Long after his death, he was still being labeled a banal composer of program music...whatever that is...all music has a program...a Bach fugue has a palpable one... as do the Sarabandes, Gigues, Gavottes. In retrospect, the flak aimed at Richard Clayderman Strauss was envy-generated. He was immensely successful in his day.
True Genius was supposed to go by unnoticed, to be recognized only after death...preferably of starvation in a garret.
The Alpine Symphony lists the following sections:
Nacht (Night)
Sonnenaufgang (Sunrise)
Der Anstieg (The Ascent)
Eintritt in den Wald (Entry into the Forest)
Wanderung neben dem Bache (Wandering by the Brook)
Am Wasserfall (At the Waterfall)
Erscheinung (Apparition)
Auf blumigen Wiesen (On Flowering Meadows)
Auf der Alm (On the Alpine Pasture)
Durch Dickicht und Gestrüpp auf Irrwegen (Through Thickets and Undergrowth on the Wrong Path)
Auf dem Gletscher (On the Glacier)
Gefahrvolle Augenblicke (Dangerous Moments)
Auf dem Gipfel (On the Summit)
Vision (Vision)
Nebel steigen auf (Mists Rise)
Die Sonne verdüstert sich allmählich (The Sun Gradually Becomes Obscured)
Elegie (Elegy)
Stille vor dem Sturm (Calm Before the Storm)
Gewitter und Sturm, Abstieg (Thunder and Tempest, Descent)
Sonnenuntergang (Sunset)
Ausklang (Quiet Settles)[23]
Nacht (Night)
Note that the first and last sections carry the same title.
During the Day in between...Eternity...we relive space-time, where the chimera of measured time fades away.
Last weekend (November 30 and December 1), in Dortmund's superb concert hall, the Munich Philharmonic and I offered a mini R. Strauss retrospective in two concerts...Don Quixote, Till Eulenspiegel. Rosenkavalier Suite, Metamorphosen and the Alpine Symphony.

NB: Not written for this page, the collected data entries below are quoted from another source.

DFT results

crystal	space group	case	functional	remark	result
AlC$_2$Ti	P4/mmm, No. 123	on the lattice of HfAlC2	r2SCAN	-	avg. NN distance r$_{NN}$ 2.226 Å; mean distance d$_{avg}$ of the 6 nearest atoms from the Ti site 2.250 Å
ordered Cd$_{0.25}$Hg$_{0.25}$Zn$_{0.5}$Te	P3m1, No. 156	-	r2SCAN	-	ρ 6.207 g/cm³; avg. NN distance r$_{NN}$ 2.718 Å; unit-cell edge length a 4.462 Å; unit-cell parameter c 14.80 Å; mean distance d$_{avg}$ of the 4 nearest atoms from the Te site 2.750 Å
Ga$_2$MgSe$_2$Te$_2$	C2, No. 5	-	PBEsol	-	bulk modulus 33 GPa
F$_5$PdRb$_2$	P4/mmm, No. 123	at 2.5 GPa	PBEsol	-	density of states within about 0.2 eV of the Fermi energy 0.064 states/eV per atom
zirconium(IV) telluride	R-3m, No. 166	+2.4% uniaxial strain along [11-20]	vdW-DF3-opt2	-	density of states within about 0.2 eV of the Fermi energy 0.299 states/eV per atom; average v$_F$ 4.949 10⁵ m/s; strain energy 3.006 meV/atom; uniaxial tensile stress (negative in compression) 1.337 GPa
ordered SnS$_{0.5}$Se$_{1.5}$	P-1, No. 2	-	HSEsol	-	calculated minimum direct energy gap 1.112 eV
AlMgZr$_6$	P4/mmm, No. 123	-	EAM (force field)	-	frequency of the lowest Γ-point optical mode (negative values denote imaginary frequencies) 88.57 1/cm
O$_6$PbSc$_2$Sn	R3, No. 146	-	HSE06	-	volume 13.0 Å³/atom
MoTa	Cmme, No. 67	-	HSE06	-	E$_{form}$ -0.08 eV atom⁻¹
MoPt$_2$	Immm, No. 71	-3% uniaxial strain along [010]	MEAM (force field)	-	frequency of the lowest Γ-point optical mode (negative values denote imaginary frequencies) 98.48 1/cm
Ba$_2$H$_7$Mn	Cm, No. 8	-	PBEsol	-	E$_{form}$ -0.43 eV atom⁻¹
Ag$_2$PdPt	P4/mmm, No. 123	-	MACE-MPA-0 (machine-learned potential)	-	isotropic shear modulus μ (Hill approximation) 41.16 GPa; Hill Young's modulus E$_H$ 111.0 GPa; c$_{11}$ 210.8 GPa; c$_{12}$ 53.67 GPa; c$_{13}$ 102.8 GPa; c$_{33}$ 154.8 GPa
MoS$_3$TaTe	P3m1, No. 156	+1% biaxial strain in the (0001) plane	rVV10	-	spin polarization near E$_F$ -5.36 %; largest local magnetic moment (spin contribution) 0.257 Bohr magnetons; strain energy 2.191 meV/atom; direction-averaged in-plane stress σ$_{ip}$ (positive for tension) 1.612 GPa
InIrOsTi	F-43m, No. 216	-	PBEsol	-	volume 15.4 Å³/atom
SnPtS4	Imma	-	PET-OMAD-S (machine-learned potential)	without LO-TO splitting	top zone-centre optical mode 329 1/cm
Ag$_2$Au	C2/m, No. 12	-2.25% biaxial strain in the (001) plane, other dimensions held	CHGNet 0.3.0 (machine-learned potential)	without LO-TO splitting	top zone-centre optical mode 166 1/cm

trigonal TaWMo$_2$Se$_8$ (space group P3m1), under biaxial strain of -1% in the (0001) plane by PBE+D3(BJ) → strain perpendicular to the (0001) plane 0.375 %
orthorhombic Ti$_2$W$_5$ (space group Fmmm), +2% strain applied along the [100] axis by PBE → electronic DOS in a window of about ±0.2 eV centered on the Fermi energy 0.850 states/eV per atom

Computed values

With PBEsol ΔSCF on r2SCAN geometries, we obtain for Ti on Y's site in cubic Y2O3 (space group Ia-3) (charge +1, on the Y site with 6 O at 2.28 Å, atom: Y with 6 O at 2.24 to 2.37 Å, 3.5 Å from the defect) (remark: such values missed their lab check, which had only other elements) an Y 3d BE shift referenced to the same crystallographic site in the pristine host of 0.35 eV and a ΔE_B(Y 3d) relative to the perfect-crystal Y site average of 0.33 eV.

Forget the descriptions...if ever there was music of the spirit, it's to be found in the Alpine Symphony. Unleashed proto-visions, atavistic dreams, howls and joys from the collective soul of all humanity. I felt as if I was hearing the work as if I had never before performed it, a privileged viewing of the topography of Man's inner cosmos.
Thank you, Master Strauss
You feast at the table of the Elected Few.